I am an indigenous New Yorker and have been a Yankee fan and an athlete all my life. I played softball, basketball, volleyball, I swam, skied and ice skated—all in the days when girls sport was separate and unequal—less money and encouragement given to teams in high school and college, pre-Title IX days. I wrote an essay about this for an anthology called “Whatever It Takes; Women on Women’s Sport,” published by Farrar, Straus and Giroux in 1999. We had a reading when the book was launched and it was thrilling to meet other athletes who had become writers from all over the country.

I was probably the only girl in elementary school who snuck a transistor radio and headset into class to listen to the World Series. It was played during the days back then. I was never caught and managed to keep my grades up enough to satisfy my parents. So whenever the World Series comes around and the Yankees are in it, I’m engaged. I’m watching those players and slugging the ball into the outfield in my imagination, running flat out around the bases, stealing bases.

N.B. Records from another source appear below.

First-principles data

[PBE+D3(BJ)] 6H-CdI2 (P-3m1), sheet, 4 layers: mean distance to the nearest neighbour = 2.999 Å, height between the outermost atoms = 24.05 Å, mean spacing of the layers = 6.861 Å
[PW91] ordered Hf0.5Zr0.5Si (Pmn21), (100) facet, film thickness 3.8 Å: work function = 3.74 eV
[DFT (PBE)] Bi2Sb2S3Te3, neutral Te vacancy (site 1 of 3) in a sheet, 20-atom cell (remark: doubtful): ionization potential = 5.63 eV
[r2SCAN meta-GGA] Al5Ni4Co (P4/mmm), (110) facet, film thickness 6.0 Å: work function = 4.84 eV
[r2SCAN meta-GGA] TaLaSr2As4 (C2/m), (100) facet, film thickness 7.1 Å: density of states within about 0.2 eV of the Fermi level = 0.505 states/eV per atom
[DFT (PBE)] ordered Sn0.25Si0.75C (R3m): bulk modulus = 182 GPa
[DFT (PBE)] ScAg2, (100) film, about 7 Å thick, with Hg for the outermost Ag: mean distance to the nearest neighbour = 2.910 Å, height between the outermost atoms = 5.902 Å, distance from a replaced site to the nearest atom of the rest of the film = 2.962 Å
[DFT (PBE)] Ni3Ir (R-3m), (11-20) facet, film thickness 6.5 Å: density of states within about 0.2 eV of the Fermi level = 1.809 states/eV per atom, spin polarisation near the Fermi level = -42.11 %, largest spin moment on one atom = 0.753 μB
[r2SCAN meta-GGA] anti-K2NiF4-type Bi2Ca4O, (100) facet, film thickness 4.7 Å: ionization potential = 3.33 eV
[vdW-DF-cx] Ni4CoSi10 (Immm), neutral Co-on-Ni antisite (CoNi) (site 2 of 2), cell size N_atoms = 30: density of states within about 0.4 eV of the Fermi level = 0.183 states/eV per atom
[DFT (PBEsol)] SnTi2CdO6 (R3), vanadium substituting for Sn, 1-in-4 replacement (remark: doubtful): largest spin moment on one atom = 2.235 μB
[DFT-LDA] indium gallium zinc oxide (R3m), Si substituting for Ga (SiGa), 1-in-4 replacement: lattice constant a = 3.280 Å, lattice constant c = 25.38 Å, mean distance from the doped site to its 5 nearest neighbours = 1.750 Å, change in volume per atom = -0.334 %
[DFT (PBEsol)] NiPtGe2 (Pmc21): lattice constant a = 3.562 Å, lattice constant b = 5.971 Å, lattice constant c = 5.506 Å, density = 11.31 g/cm³, mean distance to the nearest neighbour = 2.395 Å, shortest distance between two atoms = 2.377 Å
[DFT (PBE)] Ta2NbCN2 (Amm2), (010) surface, 13.8 Å film: work function = 4.46 eV
[r2SCAN meta-GGA] ordered Hf0.25Zr0.5Ti0.25O2 (Pm): theoretical widest gap near the Fermi level = 2.732 eV, theoretical gap between filled and empty levels = 2.732 eV
[PBE+rVV10L] Mn3IrN (R-3m) (remark: not the ground state): magnetic moment = 1.75 μB/atom
[DFT-LDA] MoPt2-type Pt2V, (001) facet, film thickness 16.9 Å: work function = 5.58 eV
[DFT (PBE)] Ag2BaS2 (P-3m1), (11-20) facet, film thickness 4.4 Å: surface energy = 0.34 J/m2
[DFT (PBEsol)] ordered Mg0.5Cd0.5S0.5Se0.5 (P3m1), (11-20) facet, film thickness 12.5 Å: electron affinity = 4.07 eV
[r2SCAN meta-GGA] AlSrSi (P-6m2), neutral Sr monovacancy (VSr), 24-atom supercell, referenced to the pure elements: formation energy = 2.75 eV
[DFT (PBEsol)] Al2NiRu (P4/mmm), Fe substituting for Ni (FeNi), doped with 25% iron: lattice constant a = 2.948 Å, lattice constant c = 5.744 Å, mean distance from the doped site to its 14 nearest neighbours = 2.689 Å, change in volume per atom = -0.388 %
[optB86b-vdW] 4H-tin(IV) sulfide: theoretical band gap = 1.08 eV [lab value: band gap = 2.22 eV (4-layer polytype, optical absorption)]
[vdW-DF] ordered In0.5Ga0.5S (R3m): formation energy = -0.69 eV/atom
[PBE+D3] demicheleite-(I) (bismuth sulfide iodide), (010) facet, film thickness 8.3 Å: ionization potential = 5.71 eV [lab value: BiSI (Pnma): ionisation energy = 6.1 eV (approximate, BiOI contamination on sample surface)]
[r2SCAN meta-GGA] MoN (P63/mmc), (11-20) surface, 4.3 Å film (remark: doubtful): density of states within about 0.2 eV of the Fermi level = 0.408 states/eV per atom
[DFT-LDA] L12 Ni3Pt (Pm-3m), (111) facet, film thickness 6.2 Å: density of states within about 0.2 eV of the Fermi level = 1.903 states/eV per atom, spin polarisation near the Fermi level = -71.02 %, largest spin moment on one atom = 0.752 μB
[r2SCAN meta-GGA] magnesium silicon nitride (P3m1), (11-20) facet, film thickness 7.7 Å: surface energy = 1.07 J/m2
[WC] AlGaInP3 (P3m1), neutral Al monovacancy (VAl) (site 2 of 2), cell size N_atoms = 36 (remark: doubtful: the moment doesn't fit the electron count, so bands are partly filled on this k-mesh): net spin moment of the cell = 1.375 μB, largest spin moment on one atom = 0.308 μB
[DFT (PBEsol)] macedonite (lead titanium oxide), neutral Pb-on-Ti antisite (PbTi), 30-atom supercell, referenced to the pure elements: formation energy = 7.77 eV
[HSE06@PBE] ordered Sn0.5Ge0.5Se (Pmc21), freestanding sheet, 1-layer slab: theoretical smallest direct gap = 1.707 eV
[DFT (PBE)] NbBSi2 (R3m), (11-20) facet, film thickness 4.7 Å: work function = 4.35 eV
[DFT (PBEsol)] Cu2ScN2I (P-6m2), (11-20) facet, film thickness 9.7 Å: surface energy = 0.55 J/m2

Last night, the fourth game in the series was very exciting. Two men on base 2 x, Johnny Damon stealing two bases, heart stopping. The words, “bases loaded” came to mind as a metaphor for a piece of writing that’s loaded and ready to fly to home plate. This doesn’t happen without a lot of thoughtful revision. Revision is not the play-offs and it’s not the World Series; it’s spring training. The sketch-books are warm-up, keeping the muscles supple. Revision is more grueling.

Indeed, writer and athletes have a lot in common: discipline (practice, meeting deadlines,) a desire to win (get published), team-mates (the workshop), a coach (the writing instructor), sports-wo-man ship (accepting critique, offering critique), and so on.

Game 5 tonight, a chance for the Yankees to wrap it up.